Self-Hosting
LongMem runs comfortably on a single small server — the reference deployment is a 4 GB box serving the public instance.
The stack#
| Component | Role |
|---|---|
| PostgreSQL + pgvector | memories, collections, embeddings, full-text — one database for everything; tenant isolation via row-level security |
| Redis | queues (async ingest + extraction), result cache, one-time tokens |
| FastAPI / uvicorn | the API (app.main) |
| Ingest worker | python -m app.ingest_worker — file processing + graph extraction; never loads the embedding model (embeds via the API) |
| nginx | TLS, static landing/docs, API proxy; serve HTML with Cache-Control: no-cache |
Configuration (.env)#
DATABASE_URL=postgresql+asyncpg://longmem:…@localhost:5432/longmem
REDIS_URL=redis://localhost:6379/0
EMBEDDING_PROVIDER=local # on-box ONNX embeddings — no text leaves the box
OPENAI_API_KEY=sk-… # only used for extraction / Whisper / vision captions
STORAGE_SECRET_KEY=… # Fernet key for encrypting BYO credentials at rest
S3_ENDPOINT_URL=… S3_BUCKET=… S3_ACCESS_KEY=… S3_SECRET_KEY=… # file storage
RESEND_API_KEY=… # transactional email (optional)

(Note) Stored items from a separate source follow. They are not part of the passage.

First-principles data

crystal; system; functional; remark; result
otherwise Cl-covered Si(001)-2×1; reaction GeH3Cl(g) → GeH3* + Cl* (dissociative adsorption) at the two atoms of one dimer (bare Si and bare Si), 2.36 nm² cell; transition-state theory on rev-vdW-DF2//r2SCAN+rVV10; r2SCAN+rVV10 missed its lab check on barriers; "log10 of the gas-surface reaction rate per available site (s⁻¹) at a reactant partial pressure of 1 Torr and 1000 °C 4.5; lg(k/s⁻¹) for passage over the barrier from the adsorbed state at 400 °C 11.5; lg(k/s⁻¹) for passage over the barrier from the adsorbed state at 600 °C 11.8; lg(k/s⁻¹) for passage over the barrier from the adsorbed state at 800 °C 12.0; lg(k/s⁻¹) for passage over the barrier from the adsorbed state at 1000 °C 12.1"
InGaZnO₄ (amorphous, bare surface); "surface Ga atom (bonded to H and 3 O; 1.9 Å below the adsorbate-free surface's top heavy atom) beside reacted SiH(NMe2)3 (split into C6H18N3Si (on O and Zn) and H (on Ga)), adsorbed at a surface density of 0.86 × 10¹⁴ per cm²"; r2SCAN ΔSCF on r2SCAN+rVV10 geometries; "its lab check passed, but had no case like this; one small patch, and a learned potential made the glass; its calibration, in a metal, may not carry over; other products may be lower"; E_B(Ga 2p3/2) (adsorbate-free surface E_vac = 0, calibrated to one experimental line) 1122.87 eV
DFT results

PbMg24Zn4Ni3O32 (I4/mmm) by r2SCAN+U → bulk modulus 168 GPa
InGa7As8 (F-43m) by HSE06 → energy of formation -0.42 eV/atom
Dy3InSe2 (P-3m1), (01-13)-oriented surface by r2SCAN+rVV10 → surface energy 1.02 J/m2
MgZn3Sb3 (R-3) by r2SCAN+rVV10 → shear modulus 17 GPa, Young's modulus 45 GPa
Ba2Mg17 (R-3m) by r2SCAN+rVV10 → volume 26.4 Å³/atom
La6Ir3Ag (P21/m) by r2SCAN+rVV10 → shear modulus 15 GPa, Young's modulus 42 GPa
LiGaGe2Se6 (Cc) by r2SCAN → calculated band gap 1.80 eV; vs observed: LiGaGe2Se6 (Fdd2): band gap = 2.64 eV
SmBi2O4Br (P4/mmm) by r2SCAN (remark: 4f moments left out) → net moment 0.00 μB/atom
Gd3ScTa12O36 (Cm), (110)-oriented surface by r2SCAN → surface energy 1.22 J/m2
RhB12S11O54 (P1) by r2SCAN+rVV10 → shear modulus 37 GPa, Young's modulus 85 GPa
Zr2CoAl3 (R-3m) by r2SCAN → spin polarisation of the current, negative for the minority spin 0.00 %, lowest plasma frequency of any direction 2.32 eV, highest plasma frequency of any direction 2.97 eV, resistivity times mean free path 23.2 10⁻¹⁶ Ω m², resistivity times mean free path, along the best axis 17.5 10⁻¹⁶ Ω m², resistivity times mean free path, along the worst axis 27.8 10⁻¹⁶ Ω m²
ScZrSn (P4/nmm) by r2SCAN → shear modulus 45 GPa, Young's modulus 117 GPa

Cd4 Pb2 S1 Se5 (P3m1, #156) by PBEsol → cell volume per atom 30.2 A^3/atom
CSe2 (P42/mnm), at 1.5 GPa by HSE06+D3 → unit-cell parameter a 5.281 Å, unit-cell parameter c 5.942 Å, ρ 3.406 g/cm^3, average nearest-neighbour interatomic distance 1.682 Å, minimum first-shell coordination distance d_min of Se 1.682 Å, distance from Se to its farthest first-shell neighbor 1.682 Å
Mo3 S2 Te4 (P3m1, #156) by HSE06+D3(BJ) → cell volume per atom 21.2 A^3/atom
Cd1 O2 Zn1 (P3m1, #156), -1% uniaxial deformation along [1-100] by PBEsol+D3 → computed electronic band gap 0.00 eV
Al2 Ga2 N1 P3 (P3m1, #156) by B3PW91 → computed electronic band gap 1.35 eV
Al1 Pd5 (Pmmn, #59) by PBEsol → Debye characteristic temperature from elastic data 301.2 K
vanadium carbide (VC) (P63/mmc, #194), initially NiAs-type by HSE06 → DOS near E_F (about ±0.2 eV) 0.376 states/eV per atom, average v_F 5.812 10⁵ m/s
Ge5 Si5 Sn4 (R3m, #160), (0001) in-plane biaxial strain of -1% by PBEsol → strain-induced change in total energy 2.486 meV per atom, direction-averaged in-plane stress σ_ip (positive for tension) -1.535 GPa
Cu1 Hf1 In1 Pt1 (F-43m, #216) by SevenNet-0 (machine-learned potential) → lowest ω_opt(Γ) (< 0 if imaginary) 63.95 cm-1
Ga3Al2P2Sb3 (I-4m2), on the lattice of Ga3Al2As2Sb3 by PBEsol → bulk modulus B_0 50 GPa
Hg2 S6 Sn1 Zn3 (C2, #5) by PBEsol → mean distance d_avg of the 6 nearest atoms from the S site 2.649 Å
Pd5S5O3 (Cm), on the lattice of Ni5S5O3 by MS1 → computed electronic band gap 0.00 eV
Cd3 Se4 Te1 Zn2 (Imm2, #44) by PBEsol → formation energy per atom -0.54 eV atom⁻¹
TiS2, sheet, on the lattice of HfS2 by r2SCAN → conduction band minimum below the vacuum level 5.77 eV
C14H22CuN4 (P-1, #2), at a pressure of 0.5 GPa by rVV10 (remark: doubtful: the cell isn't fully relaxed; without LO-TO splitting) → maximum zone-center phonon frequency (no LO-TO splitting) 3408 cm-1
Cu5 Ni1 Ru2 (P3m1, #156) by PBEsol → cell volume per atom 12.0 A^3/atom
Fe1 Ir3 Ta2 (Cmmm, #65) by PET-OMat-S (machine-learned potential) (remark: without LO-TO splitting) → maximum zone-center phonon frequency (no LO-TO splitting) 218 cm-1
Ag2 Ga3 Sn1 Zr2 (Fmmm, #69) by HSE06 → formation energy per atom -0.40 eV atom⁻¹
Al1 Ga1 S2 Se1 (Cmc21, #36), (010) in-plane biaxial strain of -0.8% by PBEsol+D3(BJ) (remark: doubtful) → CBM effective mass 0.40 m_0
N6 S2 Te1 Zr6 (P-31m, #162) by HSE06 → computed direct gap E_g,dir 1.124 eV, Voigt–Reuss–Hill shear modulus 83.49 GPa, Young's modulus (Voigt–Reuss–Hill average) 213.6 GPa, c11 273.8 GPa, c12 130.5 GPa, c13 94.82 GPa
Cr3 Re4 (I4/mmm, #139) by r2SCAN → DOS near E_F (about ±0.2 eV) 0.949 states/eV per atom
MgPbZn2Te4 (Amm2), on the lattice of MgCdZn2Te4 by ωB97X → computed direct gap E_g,dir 5.367 eV
SiS2-type beryllium iodide by r²SCAN+D3(BJ) (remark: doubtful) → directionally averaged hole effective mass (harmonic mean) 1.964 m_0
As1 Bi2 Se2 (C2/m, #12), at a pressure of 4 GPa by r²SCAN+D3(BJ) → unit-cell parameter a 10.82 Å, b-axis lattice constant 4.075 Å, unit-cell parameter c 12.54 Å, ρ 8.502 g/cm^3, average nearest-neighbour interatomic distance 2.649 Å, minimum first-shell coordination distance d_min of Bi 2.663 Å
Computed values

compound  system  method  remark  quadrupole coupling C_Q of ¹⁷O [MHz]
a-InGaZnO4 model prepared by cooling at 270 K/ps  O atom (bonded to 1 In, 2 Ga and 1 Zn; 2.89 Å from the defect) at an O vacancy (charge +2; the missing O was bonded to 1 In, 1 Ga and 1 Zn; nearest metals In at 1.9 Å, Zn at 2.0 Å, Ga at 2.5 Å, Ga at 3.1 Å and Ga at 3.3 Å)  HSE06 on r2SCAN geometries  such values missed their lab check; a learned potential made the glass  1.54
compound, system, method, remark, defect charge state in electronic equilibrium with the electrode [e], number of electrons transferred from the defect to the electrode (Bader), "q_B(H), the net Bader charge [e]", "shortest bond length of the H atom, to O [Å]"
interstitial H in a TiN(001)/a-HfO₂/TiN(001) stack with an excess of 5.2 O per nm², "6.1 Å off the electrode's outermost plane at interface 1, located in a-HfO₂, 8.6×10¹³ per cm²", r²SCAN, one site in one model, 1, 0.46, 0.63, 0.980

With EMBEDDING_PROVIDER=local and a BYO/local extraction endpoint, the
only third-party touchpoints left are Whisper/vision for media — skip media and nothing
leaves your infrastructure.
Database setup#
CREATE EXTENSION vector; CREATE EXTENSION pg_trgm;
# apply versioned migrations as a DDL-capable role (the app role stays unprivileged):
sudo -u postgres .venv/bin/python3 -m app.migrate apply --dsn postgresql:///longmem
The app's database role must NOT be a superuser — row-level security depends on it.
Services#
Systemd units ship in deploy/: the API, the ingest worker, an SMTP
receiver (email drop), and an uptime checker on a 1-minute timer that emails on
consecutive health-check failures. The reference deploy model is autopull: a timer
fetches the git branch, resets, reinstalls, rsyncs the landing, restarts, health-checks
— a merge is live in ~60–120s.
Sizing#
- 4 GB RAM / 2 vCPU runs Postgres + Redis + API (with the local embedding model) + worker with headroom.
- The worker embeds through the API's internal endpoint so only one copy of the embedding model is ever loaded.